Ross, Karwel and Abraham saw little relief in sight for buyers as both new- and used-vehicle inventories remained tight.
UPSIDE: MORE F&I SALES
For dealers, however, the longer loan timelines are creating opportunities.
Finance and insurance products, once pitched when selling new-vehicle sales, are increasingly common on the used side, Ross said.
“As much as you’d previously have said, ‘No, I’m not interested in that kind of stuff,’ now you have to stop and … think about it because now you’re going to be owning that vehicle for so many more years,” he said.
Higher used-vehicle prices are also pushing customers into cars that are a few years older and thus already or nearly out of warranty, Karwel said.
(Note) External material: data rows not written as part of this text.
Machine-learning estimates, not calculations

## HfO₂ (hafnium dioxide) (space group P2₁/c, monoclinic), vanadium hopping between interstitial positions, monoclinic, 3+ charge state
ML-estimated r2SCAN results
migration barrier: 2.62 eV

## wurtzite GaN, nearest-neighbour configuration of one C atom in place of a host N atom and W occupying one Ga site
ML-HSE06 results
binding energy of the neutral pair: 3.16 eV

## zinc-blende GaP (space group F-43m), Fe on Ga's site next to La on Ga's site
ML-HSE06 results
binding energy (positive if they attract) (Fe_Ga(0) + La_Ga(0) + h⁺ → Fe_Ga–La_Ga(+1)): 0.2 eV

## zinc-blende ZnTe, single Te vacancy adjacent to a single Te vacancy
ML-estimated HSE06 results
neutral-state association energy: 0.41 eV

## In2O3 (space group Ia-3), Pd(i)(+4), bixbyite
surrogate r2SCAN results
diffusion barrier: 1.56 eV

## C (space group Fd-3m), N_C-O_C complex
ML-estimated HSE06 results
binding energy of the 0 complex: 3.74 eV

## β-Si3N4, Al_Si-Ga_Si pair
ML-estimated HSE06 results
binding energy of the -2 complex: -0.74 eV

## WS2 (space group P63/mmc), interstitial hafnium diffusion, bulk 2H, charge 0
ML-predicted r2SCAN results
migration barrier: 1.6 eV

## diamond cubic Si, Pd_Si substitutional defect paired with a single C atom replacing Si at nearest-neighbour distance
estimated HSE06 results
stabilization energy of the pair in C_Si(0) + Pd_Si(0) → C_Si–Pd_Si(0): 0.62 eV

## TiO2, Ca_Ti–V_Ti pair in charge state -6, anatase
ML-predicted HSE06 results
diffusion barrier: 2.14 eV

## 4H-SiC, nearest-neighbor pair of a Sn atom occupying a C site and Ga at a Si site
ML-estimated HSE06 results
stabilization energy of the pair in Ga_Si(-1) + Sn_C(+1) → Ga_Si–Sn_C(0): 0.8 eV

## rhombohedral LaAlO3, Sr_Al-Be_i pair
ML-HSE06 results
binding energy (positive if they attract) (Sr_Al(+1) + Be_i(+2) → Sr_Al–Be_i(+3)): 0.1 eV

## bixbyite Y2O3, P substituting for O next to an Y vacancy
estimated HSE06 results
remark: shallow levels aren't counted
E(-3/-4) − E_VBM: 4.13 eV

## zinc-blende GaAs, nearest-neighbour configuration of a single Si atom replacing As and In on the Ga sublattice
ML-HSE06 results
complex binding energy with E_F at mid-gap: -0.04 eV

## ZrO2 (space group P42/nmc), migration of interstitial Ru, tetragonal, charge +1
ML-predicted r2SCAN results
long-range migration barrier: 2.13 eV

## zinc-blende InP, Sr occupying one In site and the Ga-on-In substitution on neighbouring sites
ML-HSE06 results
reaction energy gain for Ga_In(0) + Sr_In(+1) → Ga_In–Sr_In(+1): 0.22 eV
These calculated values have been blurred a little, so none is exact

approximate r2SCAN predicts that Si in interstitial configuration in charge state +2 in GaP (zinc-blende) has a migration barrier (in all three dimensions) of 1.27 eV. approximate HSE06 gives migration of interstitial Cl in Si2N2O (Cmc21) (orthorhombic, charge +1) a diffusion barrier (along [0 0 1]) of 0.79 eV. approximate r2SCAN gives Au on the Ir site paired with a Ir vacancy in Ir (Fm-3m) (fcc) a migration energy (in all three dimensions) of 2.59 eV. approximate HSE06 gives the 0 state of Ge in interstitial configuration in SiC (4H) a migration enthalpy (within the (0 0 1) plane) of 1.89 eV.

Estimated by a model fitted to DFT

Crystal & System & Functional & Binding energy (positive if they attract) (v_Si(0) + Fe_i(+1) → v_Si–Fe_i(+1)) [eV] \\
\hline
zinc-blende SiC & Fe interstitial beside a vacant Si site & ML-HSE06 & 3.2 \\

Estimates for ideal, clean interfaces

Crystal; Functional; Remark; Work of separation [J/m²]
AlTaO4(010) (Pbcn) on an YOF(0001) (R-3m) substrate; estimated r2SCAN+rVV10; -; 1.33
Zr5Te4(100) (I4/m) on a CsPbCl3(110) (Pm-3m) substrate; estimated r2SCAN+rVV10; this method failed a lab check: work of separation; 0.49
Ba(110) coating on Ta3N5(011); estimated r2SCAN+rVV10; this method failed its lab check; 1.97
NiAl(110) coating on Mo2N(101); estimated r2SCAN+rVV10; this method has passed no lab check, and failed one on pairs that react; 2.99
Ti2Se(010) (Pnnm) on a ThIr5(10-10) (P6/mmm) substrate; estimated r2SCAN+rVV10; -; 4.27
HoTl(111) (Pm-3m) on a CoSi2(111) (Fm-3m) substrate; estimated r2SCAN+rVV10; -; 2.59
Al(001) coating on PdSi(111); estimated r2SCAN+rVV10; this method has passed no lab check, and failed one on pairs that react; 2.37
Sr(001) on C(001) (diamond structure); estimated r2SCAN+rVV10; this method failed its lab check; 1.79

Surrogate-model predictions

* monoclinic ZrO2, complex of a vacancy on the Zr site and a Cu atom at an interstitial site: ML-HSE06 (remark: shallow levels aren't counted) thermodynamic -2/-3 level above the valence band 3.51 eV
* wurtzite AlN (P63mc), Mn_Al-Sn_Al complex: surrogate HSE06 charge-conserving binding energy for Mn_Al(+2) + Sn_Al(+1) → Mn_Al–Sn_Al(+3) -1.05 eV
* rutile GeO2, complex of Cu on the Ge site and a Ga atom occupying a Ge site: ML-estimated HSE06 complex binding energy, Cu_Ge(-1) + Ga_Ge(-1) → Cu_Ge–Ga_Ge(-2) -0.15 eV
* rock-salt MgO, nearest-neighbour pair of substitutional Ni on the Mg site and interstitial Ni: ML-estimated HSE06 binding energy for Ni_Mg(0) + Ni_i(0) → Ni_Mg–Ni_i(0) 0.68 eV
Surrogate-model predictions

surrogate HSE06 predicts that substitutional Li on the Ga sublattice paired with a Li atom occupying a Ga site in cubic GaAs has a reaction energy gain for Li_Ga(-1) + Li_Ga(0) → Li_Ga–Li_Ga(-1) of 0.6 eV. surrogate HSE06 gives K occupying one Hf site with the Nb-on-Hf substitution as its nearest neighbour in monoclinic HfO2 a pair binding energy at total charge +1 of 0.36 eV. surrogate HSE06 predicts that the 1NN complex of an empty Al lattice site with C at a site normally held by O in α-Al2O3 (R-3c) has a binding energy of the neutral pair of 7.72 eV. ML-estimated HSE06 predicts that a complex of a beryllium atom occupying an indium site and a Sr_In substitution in zinc-blende InP has a charge-conserving binding energy for Be_In(-1) + Sr_In(-1) → Be_In–Sr_In(-2) of -0.03 eV. ML-predicted HSE06 gives Nb substituting for Si next to Re on the Si site in alpha-quartz SiO2 a binding energy (positive if they attract) (Nb_Si(+1) + Re_Si(+2) → Nb_Si–Re_Si(+3)) of -1.33 eV. ML-HSE06 gives the 1NN complex of the H interstitial with one Si atom in an interstitial position in β-Si3N4 a fixed-charge binding energy (q = +3) of -1.28 eV. ML-estimated HSE06 gives a complex of Cl at a N site and W in place of one B atom in h-BN (P63/mmc) a binding energy of the pair in charge state +4 of -1.94 eV. ML-estimated HSE06 predicts that one Ag atom in place of a host Ge atom adjacent to a single Cl atom replacing O in α-quartz GeO2 has a complex binding energy, Ag_Ge(+1) + Cl_O(+1) → Ag_Ge–Cl_O(+2) of 0.74 eV.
Machine-learning estimates, not calculations

Task: estimate the surrogate r²SCAN+rVV10 result for Pm-3m LaZn(110) on Fm-3m PbF2(110) (remark: this method failed a lab check: work of separation).
Answer: ideal work of separation (W_sep) 1.9 J m⁻²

Coupled with the longer loan parameters, this allows dealers to sell service contracts “left, right and center.”
“It’s not surprising that consumers are also buying more and more surety products to make sure that they don’t face an expensive out-of-pocket repair, based off the fact that their used car was more expensive than ever, and they took a it’s longer term to finance than ever,” he said.
FEWER REPEAT BUYERS
Even though dealers are making more money on F&I, there is a downside to the current environment, Karwel said.
If a customer puts the minimum down on a used vehicle and takes as much as seven years to pay it off, it will take a long time for that buyer to become a repeat customer.
Dealers will connect with customers on the service side, but long-term financing puts buyers on the sidelines for years, as opposed to in the market for a new vehicle, said Ross of Canadian Black Book.
“You’re not going to see that customer all that often, so that’s not as big a profit center,” he said. “Now you’re going to have to look at conquering more customers.”
The longer terms could also affect vehicle supply.
Used-vehicle prices are already high by historical standards, Ross said. But with longer loan terms, those vehicles will be coming back on the market less frequently, hollowing out inventory and potentially driving prices up further.
The booming sales of service contracts and other surety products indicate that consumers are already “digging in” with the vehicles they have, Karwel said. Facing high prices, high interest rates and the challenge of simply finding a vehicle over the past 21⁄2 years, Canadians, he said, are increasingly planning to “keep this ride for as long as humanly possible.”